Introduction / Context:
This is a practical work and manpower planning question. It examines how changes in workforce size at different stages affect total time, and asks you to work backwards to see what would happen without extra help. Such questions are common in aptitude tests under the topic of time and work or chain rule.

Given Data / Assumptions:
- Contract time: 40 days.
- Initially, 100 men work for the first 35 days.
- After 35 days, 100 more men are added, so 200 men work for the last 5 days.
- With this pattern, the work is completed exactly in 40 days.
- All men work with the same constant efficiency.
- We must find the delay if only the initial 100 men worked until completion.

Concept / Approach:
We calculate the total work in man-days based on the actual schedule (with extra men). Then we compute how many days 100 men alone would need for the same amount of work. The difference between this time and the contracted 40 days gives the number of days the contractor would be behind schedule if he had not hired the additional 100 men.

Step-by-Step Solution:
Step 1: Compute work done by 100 men in the first 35 days: 100 * 35 = 3500 man-days.Step 2: In the last 5 days, 200 men work: 200 * 5 = 1000 man-days.Step 3: Total work W = 3500 + 1000 = 4500 man-days.Step 4: If only 100 men were employed throughout, let T be the number of days required.Step 5: Then 100 * T = 4500 → T = 4500 / 100 = 45 days.Step 6: The scheduled time was 40 days, so the delay would be 45 - 40 = 5 days.

Verification / Alternative check:
You can test the result by imagining the original plan: 100 men for 40 days provide only 100 * 40 = 4000 man-days, which is less than the needed 4500 man-days. The shortfall of 500 man-days would require an extra 500 / 100 = 5 more days with 100 men, confirming a total of 45 days and a 5-day delay.

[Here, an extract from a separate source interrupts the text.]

According to r2SCAN meta-GGA, the Zn(i) defect in Ni4LaSi (Cmmm, no. 65) (remark: with one Ni atom pushed out of its site) has a single-Zn insertion potential of -0.91 V and a volume change on inserting one Zn atom of 10.8 Å3.
According to r2SCAN meta-GGA, the Zn(i) defect in Co7Fe9 (Pm-3m, no. 221) has a single-Zn insertion potential of -3.12 V, a volume change on inserting one Zn atom of 21.6 Å3 and a M_tot(host cell + one Zn atom) − M_tot(host cell) of -1.29 μ_B.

Why Other Options Are Wrong:
Values like 3, 6, 7 or 9 days do not match the actual shortfall in man-days. They result from miscalculating total work (e.g., forgetting the last 5 days with 200 men) or incorrectly dividing by the number of men when converting man-days back to days.

Common Pitfalls:
Students often confuse the timeframe and might incorrectly multiply 200 men by the full 40 days, or forget to separate the work phases. Another common error is to assume work is proportional only to men or only to days. Always compute man-days for each phase separately and then add them to find the total work.

Final Answer:
If no additional men had been engaged, the contractor would have finished 5 days behind schedule.